"You are entering a world of sound. You are entering a world of sight. You have crossed over into the land of shadow and substance," of course paraphrased from Rod Serling's Twilight Zone. It was a show that left an indelible mark on the nascent television viewing audience; we of the Mad Magazine generation, snarky and offbeat. We were known to daydream about the idea of bohemian living. We fantasized about slipping the tight coil of peer pressure and status quo. Everybody was just so, I don't know, NORMAL back then. At least that was what you led with. Because if anyone found out you were DIFFERENT...well you just wouldn't be POPULAR!!!! Oh how I dreamed of the day when I didn't have to care about that stuff anymore. And I am so glad we broke the societal chains, what with Woodstock and Hippiedom, and emerged on the other side of that with a much richer acceptance of others, of different kinds of people. Of acceptance. I might have told you this before, but one of the things I loved best about working at XM Radio is that we were everyone. Old, young, male, female, every national heritage imaginable. We were a regular Star Trek cast. Yes, I suspect there even were aliens among us, too.

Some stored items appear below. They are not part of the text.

Computed values

formula; space group; system; experimental value; theory; remark; calculated band gap [eV]
rutile tin(IV) oxide; No. 136; input structure in space group 58, Pnnm; band gap = 3.8 eV (rutile, powder, UV-vis-NIR diffuse reflectance); hybrid DFT (HSE06); -; 2.0
Hf₂Pb₃C₃Sn₂; No. 160; in the unit cell of Ge₂Pb₃C₃Sn₂; -; DFT (r2SCAN); -; 0.0
Sr₃ZrSn₂O₉; No. 65; -; -; HSE06@PBE; -; 4.0
hafnium nitride bromide; -; nanosheet; -; DFT (PBE); -; 2.1
FeCoB₂; No. 119; -; -; DFT-LDA; -; 0.0
Zn₂SeTe; No. 187; -; ZnSe0.5Te0.5 (alloy, F-43m): band gap = 2.3 eV; HSEsol; -; 0.0
Sn3Si5; P-43m; -; -; DFT (PBE); -; 0.5
lanthanum yttriate; No. 156; -; -; hybrid DFT (HSE06); -; 5.6
germanium(II) selenide; -; nanosheet, biaxial in-plane strain ε = -3%; -; DFT (PBEsol); -; 0.5
WPtTe4; P2/m; -; -; r2SCAN+rVV10; -; 0.0
CdO; -; sheet, on the lattice of SnO; -; DFT (PBE); -; 0.4
ilmenite NaBiO3; R-3; -; band gap = 2.6 eV; DFT-LDA; -; 1.1
Hf₂Zr₃N₅; No. 166; -; -; optB86b-vdW; -; 0.0
GaAlN₂; No. 156; under biaxial strain of -2% in the (0001) plane; -; HSE06@PBE; -; 4.2
RbCdSb; No. 129; under biaxial strain of -1.2% in the (001) plane; -; PBE0; -; 0.0
SnGe₄; No. 160; -; -; hybrid DFT (HSE06); doubtful: the step to a band edge, which was taken from another method's bands, may not hold here; 0.0
A-type yttrium(III) oxide; No. 164; -; Y2O3 (Ia-3): band gap = 5.6 eV (approximate value); GW (G0W0 from PBE); -; 5.8
Ta2Nb5N7; C2/m; -; -; DFT (PBEsol); -; 0.0
GeSi₂; No. 8; -1% uniaxial strain parallel to [100]; -; DFT (PBEsol); -; 0.2
CdSnTe₂; No. 99; -; -; r2SCAN+rVV10; -; 0.0
In₂Ga₂AlN₅; No. 44; -; -; DFT (PBE); -; 0.6
Mo₂CoNiP₂; No. 189; pressurized to 4.5 GPa; -; RPBE; -; 0.0
Rb₂CuSbCl₆; No. 164; -; -; PBE+D4; -; 1.5
SnTeO4; Cmmm; -; -; HSE06@PBE; -; 1.5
Computed values

crystal, space group, theory, room-temperature resistivity [μΩ cm], lab value
Y2ZnAl3, P63/mmc, PBEsol, 35.1, -
PtNiSi, P4/nmm, PBEsol, 10.1, "PtNiSi (P-62m): resistivity = 273 μΩ cm (polycrystal, 300 K, four-probe)"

First-principles data

## Mg$_{4}$MnS$_{5}$ [I$\bar{4}$]
HSE06, on the structure from r2SCAN+rVV10, of the electrons alone, at long wavelengths results
birefringence: 0.001
refractive index: 1.986

## Y2ZrO5 [Cmcm]
r2SCAN, of the electrons alone, at long wavelengths results
birefringence: 0.048
refractive index: 1.908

DFT results

We ran DD-r2SCANH with spin-orbit coupling on RhOF (P21/c) and found that its E_g^dir − E_g (DD-r2SCANH) is 0.10 eV.
When Cs3AlO3 (P21/c) is calculated with DD-r2SCANH with spin-orbit coupling, the E_g^dir − E_g (DD-r2SCANH) is 0.00 eV.
We ran DD-r2SCANH on orthorhombic NaH2PO4 (Fdd2) and found that its E_g^dir − E_g (DD-r2SCANH) is 0.00 eV.
When monoclinic CaSiO2(OH)2 (Cc) is calculated with DD-r2SCANH, the E_g^dir − E_g (DD-r2SCANH) is 0.10 eV.
When Ba2LaBiO6 (Fm-3m) is calculated with DD-r2SCANH with spin-orbit coupling, the E_g^dir − E_g (DD-r2SCANH) is 0.45 eV.
We ran DD-r2SCANH with spin-orbit coupling on cubic TaNSe (P213) and found that its E_g^dir − E_g (DD-r2SCANH) is 0.72 eV.
When monoclinic Rb3NaPd2H4 (P21/m) is calculated with DD-r2SCANH with spin-orbit coupling, the E_g^dir − E_g (DD-r2SCANH) is 0.00 eV.
We ran DD-r2SCANH with spin-orbit coupling on trigonal CdSb2O6 (P-31m) and found that its E_g^dir − E_g (DD-r2SCANH) is 0.35 eV.
When hexagonal LuBiF6 (P-6) is calculated with DD-r2SCANH with spin-orbit coupling, the E_g^dir − E_g (DD-r2SCANH) is 0.39 eV.
We ran DD-r2SCANH with spin-orbit coupling on Ba3In2P4 (C2/c) and found that its E_g^dir − E_g (DD-r2SCANH) is 0.00 eV.
When monoclinic CsScH2As2O8 (P21/c) is calculated with DD-r2SCANH with spin-orbit coupling, the E_g^dir − E_g (DD-r2SCANH) is 0.00 eV.
When monoclinic BeSO4 (Pc) is calculated with DD-r2SCANH, the E_g^dir − E_g (DD-r2SCANH) is 0.18 eV.
We ran DD-r2SCANH with spin-orbit coupling on GaTaO4 (C2/m) and found that its E_g^dir − E_g (DD-r2SCANH) is 0.28 eV.
We ran DD-r2SCANH with spin-orbit coupling on trigonal Mg4Sb2O9 (P-3c1) and found that its E_g^dir − E_g (DD-r2SCANH) is 0.00 eV.
When monoclinic LiLuW2O8 (P2/c) is calculated with DD-r2SCANH with spin-orbit coupling, the E_g^dir − E_g (DD-r2SCANH) is 0.10 eV.
We ran DD-r2SCANH with spin-orbit coupling on hexagonal SrThF6 (P-6) and found that its E_g^dir − E_g (DD-r2SCANH) is 0.05 eV.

First-principles data

- W₃S₄Se₂, 2D form, uniaxial strain ε_xx = -1.5%, x ∥ shortest lattice vector: PBEsol strain energy E_s 3.121 meV per atom, σ_2D (uniaxial, tensile positive) -2.248 N/m
- Nb2AsP (Pc), +1.5% uniaxial strain along [001], other dimensions held: MACE-MPA-0 (machine-learned potential) strain energy E_s 3.196 meV per atom, uniaxial stress (tension positive) 4.048 GPa
- lead hafnium zirconium oxide (Pb₂HfZrO₆) (R3m), +1% [112̄0] uniaxial strain: MACE-MPA-0 (machine-learned potential) strain energy E_s 0.829 meV per atom, uniaxial stress (tension positive) 1.756 GPa
- intermetallic CeNi₄Cd (F4̄3m), uniaxial [001] strain of +1.5%, laterally clamped: PBE strain energy E_s 1.704 meV per atom, uniaxial stress (tension positive) 2.602 GPa
- rutile NiF2 (P42/mnm), +1% biaxial strain in the (001) plane: CHGNet 0.3.0 (machine-learned potential) strain energy E_s 0.611 meV per atom, mean in-plane normal stress in the tension-positive convention 0.883 GPa
- Sb₂SSeTe (R3m), under biaxial strain of -0.75% in the (0001) plane: PBE+D3(BJ) strain energy E_s 0.881 meV per atom, mean in-plane normal stress in the tension-positive convention -0.696 GPa
- zinc-blende InAs (F4̄3m), uniaxial [001] strain of +2%, laterally clamped: PBE+D3(BJ)+SOC strain energy E_s 2.769 meV per atom, uniaxial stress (tension positive) 1.505 GPa
- GaAl2N3 (Immm), +2% biaxial strain in the (001) plane, other dimensions held: PBE strain energy E_s 13.04 meV per atom, mean in-plane normal stress in the tension-positive convention 11.43 GPa
- ordered W₀.₅Mo₀.₅S₂, 2D form, uniaxially strained in-plane by +6%, normal to a shortest lattice vector: GFN1-xTB (tight binding) strain energy E_s 27.75 meV per atom, σ_2D (uniaxial, tensile positive) 4.604 N/m
- zinc-blende InBi, under biaxial strain of +3% in the (110) plane, other dimensions fixed: PET-OMat-S (machine-learned potential) strain energy E_s 14.14 meV per atom, mean in-plane normal stress in the tension-positive convention 1.832 GPa
- GaAlP2 (R3m), +1.2% biaxial strain in the (0001) plane: GFN1-xTB (tight binding) strain energy E_s 2.936 meV per atom, mean in-plane normal stress in the tension-positive convention 1.758 GPa
- strontium iron niobium oxide (Sr₂FeNbO₆) (P4/mmm), under biaxial strain of +4.5% in the (110) plane: MACE-MPA-0 (machine-learned potential) strain energy E_s 40.24 meV per atom, mean in-plane normal stress in the tension-positive convention 10.30 GPa
- In4PAs3 (Cmm2), +3.6% biaxial strain in the (100) plane, other dimensions held: PET-OMAD-S+D3(BJ) (machine-learned potential) strain energy E_s 28.25 meV per atom, mean in-plane normal stress in the tension-positive convention 4.368 GPa
- Mo₄SSe₆Te (Pm), +1.5% [010] uniaxial strain: PBE+D3(BJ) strain energy E_s 2.205 meV per atom, uniaxial stress (tension positive) 2.413 GPa
- Ti₃GeO₈ (Cmmm), under biaxial strain of +2.4% in the (010) plane, other dimensions fixed: MACE-MPA-0 (machine-learned potential) strain energy E_s 20.00 meV per atom, mean in-plane normal stress in the tension-positive convention 12.11 GPa
- Pb6OTe5 (C2/m), +1.2% biaxial strain in the (001) plane: PET-OMat-S (machine-learned potential) strain energy E_s 1.082 meV per atom, mean in-plane normal stress in the tension-positive convention 0.421 GPa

One has to think that cult hero Dan Hicks might also have been influenced by some of the same early media stirrings of individuality. He is a hipster for the ages, for four decades-worth, anyway. And hark, Dan Hicks and the Hot Licks have just released a swinging and swaying seasonal album called Crazy For Christmas. Dan began his career in 1965 as the drummer for San Francisco band The Charlatans, heavily psychedelized, before forming the acoustic ensemble Dan Hicks and the Hot Licks. The original girl singers were called The Lickettes. Of course they were! He blends and mindbends styles; folk, jazz, blues, swing, and The Great American Songbook, to which is added a cunning and ironic twist, his sense of humor. Tom Waits says, "Dan Hicks is fly, sly, wily and dry." Yes to all of the above, and yes to this zany and imaginative treatment of "Carol Of The Bells."
- Jessie Scott
PS I miss Space Ghost Coast to Coast!